Characterizing $L_{2}$Boosting

John Ehrlinger; Hemant Ishwaran

doi:10.1214/12-AOS997

April 2012 Characterizing $L_{2}$Boosting

John Ehrlinger, Hemant Ishwaran

Ann. Statist. 40(2): 1074-1101 (April 2012). DOI: 10.1214/12-AOS997

Abstract

We consider $L_{2}$Boosting, a special case of Friedman’s generic boosting algorithm applied to linear regression under $L_{2}$-loss. We study $L_{2}$Boosting for an arbitrary regularization parameter and derive an exact closed form expression for the number of steps taken along a fixed coordinate direction. This relationship is used to describe $L_{2}$Boosting’s solution path, to describe new tools for studying its path, and to characterize some of the algorithm’s unique properties, including active set cycling, a property where the algorithm spends lengthy periods of time cycling between the same coordinates when the regularization parameter is arbitrarily small. Our fixed descent analysis also reveals a repressible condition that limits the effectiveness of $L_{2}$Boosting in correlated problems by preventing desirable variables from entering the solution path.

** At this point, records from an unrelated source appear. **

Simulation summary

[r2SCAN+SOC] Sr-Au-Al-Sn compound Sr2Au4AlSn3 in P-4m2, neutral Sr monovacancy, 30-site supercell, all Δμ = 0 relative to the elemental phases (remark: doubtful: it includes the strain energy of another functional's geometry): formation enthalpy = 3.51 eV
[HSEsol] ordered Hf0.5Ti0.5CoCuAl in P-4m2: DOS near EF (about ±0.4 eV) = 0.559 states/eV per atom
[DFT (PBEsol)] Ca2IrB (calcium iridium boride) in R3m, neutral B monovacancy, 28 atoms/cell: DOS near EF (about ±0.4 eV) = 0.574 states/eV per atom
[SevenNet-l3i5 (machine-learned potential)] Nb-Ta compound NbTa8 in I4/mmm: ΔEf = 0.00 eV/atom
[hybrid DFT (HSE06)] NaBiZr2O6 (sodium bismuth zirconium oxide) in C2/m, neutral Na interstitial, 30-site supercell, all Δμ = 0 relative to the elemental phases: formation enthalpy = 0.16 eV
[HSE12] Mg2HgS3 (magnesium mercury sulfide) in Fdd2, (010) surface, d_slab = 12.1 Å (remark: doubtful: it includes the strain energy of another functional's geometry): specific surface energy = 0.42 J/m^2
[DFT (PBEsol)] Zr8Ga3Co in P422: polycrystalline longitudinal elastic wave velocity vl = 4.542 km/s, transverse wave speed cT in a polycrystalline solid = 1.809 km/s, Debye temperature ΘD from the average sound velocity = 227.9 K
[DFT (PBEsol)] Y-Sc-Rh compound Y2ScRh3 in P4/mmm, Mg on the Sc site, substituted fraction x = 1/4: ΔE_sub = 0.87 eV
[MACE-MPA-0 (machine-learned potential)] Ag-Cu-Al-In compound Ag6Cu3AlIn2 in C2/m: isotropic shear modulus μ (Hill approximation) = 21.50 GPa, VRH Young's modulus = 59.43 GPa, ω_max(Γ) of the simulation cell = 225.2 1/cm, E_mix (ref. Ag2CuAl and Ag2CuIn, both P4/mmm) = 4.846 meV per atom, VRH Poisson's ratio = 0.382, polycrystalline longitudinal elastic wave velocity vl = 3.547 km/s
[hybrid DFT (HSE06)] NiSi2 in Fm-3m, (311) surface, 19.5 Å film: vacuum work function = 4.97 eV; vs observed: NiSi2 (Fm-3m): work function 5.03 eV
[DFT (r2SCAN)] La2YLu3O9 (lanthanum yttrium lutetium oxide) in P3m1: calculated max. energy gap near EF = 4.269 eV, calculated HOMO-LUMO energy gap ΔEHL = 4.269 eV
[DFT (r2SCAN)] La8Sb5Te in I-4, Mo on the Sb site (site 2 of 2), substituted fraction x = 1/10: unit-cell parameter a = 9.724 Å, c = 9.671 Å, doped-site bond distance d_avg, averaged over the 8 nearest neighbours = 3.165 Å, relative change in volume per atom = -0.198 %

As a simple remedy, a data augmentation method similar to that used for the elastic net is used to introduce $L_{2}$-penalization and is shown, in combination with decorrelation, to reverse the repressible condition and circumvents $L_{2}$Boosting’s deficiencies in correlated problems. In itself, this presents a new explanation for why the elastic net is successful in correlated problems and why methods like LAR and lasso can perform poorly in such settings.